Power Trip: CEOs and Firm Performance
Professor Han Kim says CEO power can enhance firm performance and enrich shareholders---as long as it's applied properly.
ANN ARBOR, Mich.---Despite the public outcry over CEO pay and abuses of authority, powerful chief executives can be good for the bottom line, says a Ross School professor.
E. Han Kim, professor of finance at U-M's Ross School of Business, says that CEO power can enhance firm performance and enrich shareholders---as long as CEOs employ power properly.
"Recent evidence on CEO power suggests that, in general, powerful CEOs are bad news for shareholders," Kim says. "But in most corporations, the CEO position is designed to be a center of power for coordination, efficiency and organizational discipline to enhance performance.
Power, Kim says, grants CEOs the ability to enhance shareholder value or further their own private benefits at the expense of shareholders. CEO power can be good, bad or benign, depending on the type of power and how they make use of it.
Kim and U-M doctoral student Yao Lu studied how CEO power affects firm performance and the impact of firm performance on CEO pay for more than 2,000 U.S publicly listed firms from 1993 to 2006.
They examined three separate dimensions of CEO power: structural power, ownership-related power and ability-based power.

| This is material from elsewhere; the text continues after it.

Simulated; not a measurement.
{"formula": "TiCu4Sn", "space_group": "F-43m", "property": "magnetic moments under pressure", "method": {"name": "r²SCAN, from cells of slightly less and more volume with the shape and atoms relaxed, at 0 K", "program": "dft", "known_error": "In our tests of r²SCAN on three strongly magnetic metals, the net moment's fall with pressure was within 12% of the measured one in two of them, but three times too small in YFe₂, and in 29 crystals whose d ln m/d ln V was 1 or more, another meta-GGA found no magnetic order in half, and typically differed by a factor of two in the rest."}, "notes": ["The values leave out spin–orbit coupling.", "The remaining notes are on the crystal's structure and ground state.", "r²SCAN can give a metal moments that are too large, or that the real one lacks, and can choose the wrong order."], "caution": "Some of these results are doubtful; see the notes after them.", "structure": {"cell": {"a": 6.956}, "sites": [["Ti", "4a", 0, 0, 0], ["Cu", "16e", 0.6254, 0.6254, 0.6254], ["Sn", "4c", 0.25, 0.25, 0.25]], "relaxed_in": "r²SCAN", "starting_structure": "a calculated one from the Alexandria database"}, "values": {"log_moment_slope_with_log_volume": 0.22, "hydrostatic_bulk_modulus_GPa": 131}, "ground_state": {"method": "r²SCAN", "program": "dft", "energy_above_hull_meV_per_atom": 89, "magnetic_order": "ferromagnetic"}, "notes_on_the_results": {"notes": ["With 2% less and more volume (steps of 0.02 in ln V), and the shape and atoms relaxed, in the same magnetic order, the pressure changes by +2.76 and −2.49 GPa, which is a bulk modulus of 131 GPa.", "The integral of the spin density's size, which is 0.33 μB per atom, changes by −0.46% when squeezed and by +0.44% when stretched, so d ln m/d ln V is 0.22. The net moment changes by −0.006 and +0.005 μB per formula unit.", "Its elastic constants didn't settle whether the structure is mechanically stable, and these results are for it with its symmetry kept."]}, "run_times": {"this_property": ["r²SCAN relaxation in a fixed cell, 3 runs (6 atoms, 1,024 k-points, spin-polarised): from 9 s (1 step) to 21 s (3 steps) on 16 vCPUs (Intel Xeon), summing to 40 s."]}}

Structural power is based on formal organizational structure and hierarchical authority; ownership power stems from voting rights associated with share ownership; and ability-based power rises from the expertise and prestige of a CEO to effectively make decisions.
Kim and Lu find that structural power can harm firm performance, but only when external corporate governance curbing CEO power is weak.

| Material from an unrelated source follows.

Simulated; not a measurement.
{"formula": "Y5Pd2Ga4", "space_group": "Pbam", "property": "Bader charges", "method": {"name": "r²SCAN, with Bader's analysis of the density", "program": "our DFT code", "known_error": "In our tests on over 100 crystals, our DFT code's and VASP's mean charges of an element differed by 0.01 e in the median, and by about 0.3 e at most, in perchlorates, where our DFT code's match a calculation with all the electrons."}, "notes": ["Sites are numbered by element in the order of the structure's list, and are given only where an element's atoms differ by 0.05 e or more.", "A Bader charge is not an oxidation state: in a salt it's usually smaller, and in an alloy it also counts how the atoms share the space.", "Our own script averages the atoms' charges, and gives any maximum of the density on a bond between two like atoms of a non-metal or metalloid to those atoms.", "Electrons between the atoms, as in an electride, count as an atom's unless the density has a maximum there."], "values": {"mean_charges_e": {"Y": 1.56, "Pd": -1.51, "Ga": -1.19}, "charges_of_unlike_sites_e": {"Y1": 1.46, "Y2": 1.5, "Y3": 1.67, "Ga1": -1.02, "Ga2": -1.37}, "mean_basin_volumes_Å3": {"Y": 16.5, "Pd": 24.6, "Ga": 27.6}}, "structure": {"cell": {"a": 7.828, "b": 17.3, "c": 3.576}, "sites": [["Y", "2a", 0, 0, 0], ["Y", "4g", 0.1123, 0.4185, 0], ["Y", "4g", 0.2066, 0.208, 0], ["Pd", "4h", 0.0004, 0.6968, 0.5], ["Ga", "4h", 0.1105, 0.8447, 0.5], ["Ga", "4h", 0.2069, 0.5648, 0.5]], "relaxed_in": "r²SCAN", "starting_structure": "a guess, made by putting other elements into another crystal's structure, and relaxing or resizing it with learned potentials"}, "ground_state": {"method": "r²SCAN", "program": "our DFT code", "energy_above_hull_meV_per_atom": 68, "magnetic_order": "none"}, "run_times": {"this_property": ["Our DFT code, r²SCAN single point with Bader charges (22 atoms, 200 k-points): 42 s on 16 vCPUs (Intel Xeon)."]}}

"Structural power helps CEOs exert their will to achieve personal objectives by making their pay, for example, less sensitive to performance or by shielding themselves from challenges by external shareholders," Kim says. "Structurally powerful CEOs often get their way by having board members and other executives---many of whom they appoint---agree with their plans."
Ownership power, on the other hand, can be a double-edged sword, depending on the level of ownership and the strength of external governance, the researchers say. At low levels of ownership, CEOs are more closely aligned with shareholders and may welcome monitoring by the market for corporate control in order to enjoy higher share returns and valuation associated with lower levels of entrenchment.

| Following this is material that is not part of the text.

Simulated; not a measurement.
{"formula": "Y3Pt", "space_group": "Cmcm", "property": "plasma frequency and Fermi velocity", "method": {"name": "r²SCAN", "program": "The DFT code and BoltzTraP2 26.3.1", "known_error": "In our tests on 28 metals, its plasma frequencies missed the measured ones by 13% in the median and were mostly too high, most of all in the magnets Fe and FeSn, at 1.7 and 2.6 times the measured."}, "notes": ["BoltzTraP2 interpolated the bands from 1120 irreducible k-points. The sums over the Fermi surface are at 300 K, without spin–orbit coupling. The plasma frequency is Drude's, unscreened. All electrons are taken to have one mean free path λ, which isn't calculated. Correlations that make electrons heavier are left out.", "These are the figures of the magnetic order that is given, and can change much with that order.", "The remaining notes are on the crystal's structure and ground state.", "r²SCAN can give a metal moments that are too large, or that the real one lacks, and can choose the wrong order."], "caution": "The crystal's structure or ground state is in some doubt; see the notes after the results.", "structure": {"cell": {"a": 3.746, "b": 12.435, "c": 9.621}, "sites": [["Y", "4c", 0, 0.0759, 0.25], ["Y", "8f", 0, 0.3603, 0.0669], ["Pt", "4c", 0, 0.7551, 0.25]], "relaxed_in": "r²SCAN", "starting_structure": "a calculated one from the Alexandria database"}, "values": {"plasma_frequency_eV": 2.18, "rms_fermi_velocity_1e5_m_per_s": 2.2, "resistivity_times_mean_free_path_1e-16_ohm_m2": 25.0, "lowest_plasma_frequency_eV": 1.5, "highest_plasma_frequency_eV": 2.6, "resistivity_times_mean_free_path_along_best_axis_1e-16_ohm_m2": 19.2, "resistivity_times_mean_free_path_along_worst_axis_1e-16_ohm_m2": 46.1, "spin_polarisation_of_current_percent": -1}, "ground_state": {"method": "r²SCAN", "program": "dft", "energy_above_hull_meV_per_atom": 37, "magnetic_order": "ferromagnetic", "kind_of_order_is_decided_in_this_method": false}, "notes_on_the_results": {"notes": ["The plasma frequency is 2.60 eV along a, 2.30 along c and 1.50 along b, with a root mean square of 2.18.", "The resistivity times λ is 19.2 × 10⁻¹⁶ Ω m² along a, 21.7 along c and 46.1 along b, with a harmonic mean of 25.0.", "The mean plasma frequency is 1.54 eV for the majority spin and 1.55 eV for the minority spin, which add in squares. In these sums the two spins have 0.65 and 0.40 states per eV and atom, with root-mean-square velocities of 1.97 and 2.55 × 10⁵ m/s. With one relaxation time, the current's spin polarisation is 1%, in favour of the minority spin.", "The remaining notes are on the crystal's structure and ground state.", "The crystal lies 37 meV per atom above another structure of this formula, one from the Materials Project in space group Pnma.", "The magnetic order is undecided, since the lowest states are too close to rank with confidence."]}, "run_times": {"this_property": ["r²SCAN single point with band energies, 8 runs (8 atoms, 432 k-points, spin-polarised): from 28 s (bands at 88 k-points) to 43 s (bands at 460 k-points) on 16 vCPUs, summing to 4.6 min.", "BoltzTraP2, band interpolation and Boltzmann transport, 4 runs (8 atoms, 16 bands): from 4 s (88 irreducible k-points) to 11 s (1,120 irreducible k-points) on 4 vCPUs (AMD EPYC), summing to 25 s.", "Together these used 76 vCPU-minutes."]}}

However, when CEOs' ownership is sufficiently large to allow them to pursue private benefits of control without fear of reprisal from within their firms, they may use ownership power to shield themselves from monitoring by the market for corporate control, Kim and Lu say.
Ability-based power, however, can be good for performance---but only when firms are operating under strong corporate governance, they say.
"Well-functioning external governance facilitates better utilization of a CEO's ability," Kim says. "Moreover, more-able CEOs do not reduce their pay sensitivity to performance nor monitoring by the corporate control market through entrenchment."
What determines the strength of external governance? Kim and Lu identify two sources of external governance: monitoring by highly concentrated institutional investor ownership and highly competitive product markets leaving no room for managerial slack. They help restrain CEO power and improve firm governance, they say, illustrating that other types of properly structured external pressure to check CEO power may also be good for the U.S. economy.
"In any case, the power-performance relation depends on how well external governance mechanisms work to curb CEO power," Kim says. "Firm performance is significantly related to structural power and to CEO share ownership when governance is weak. In contrast, the positive link between performance and ability power is significant when governance is strong."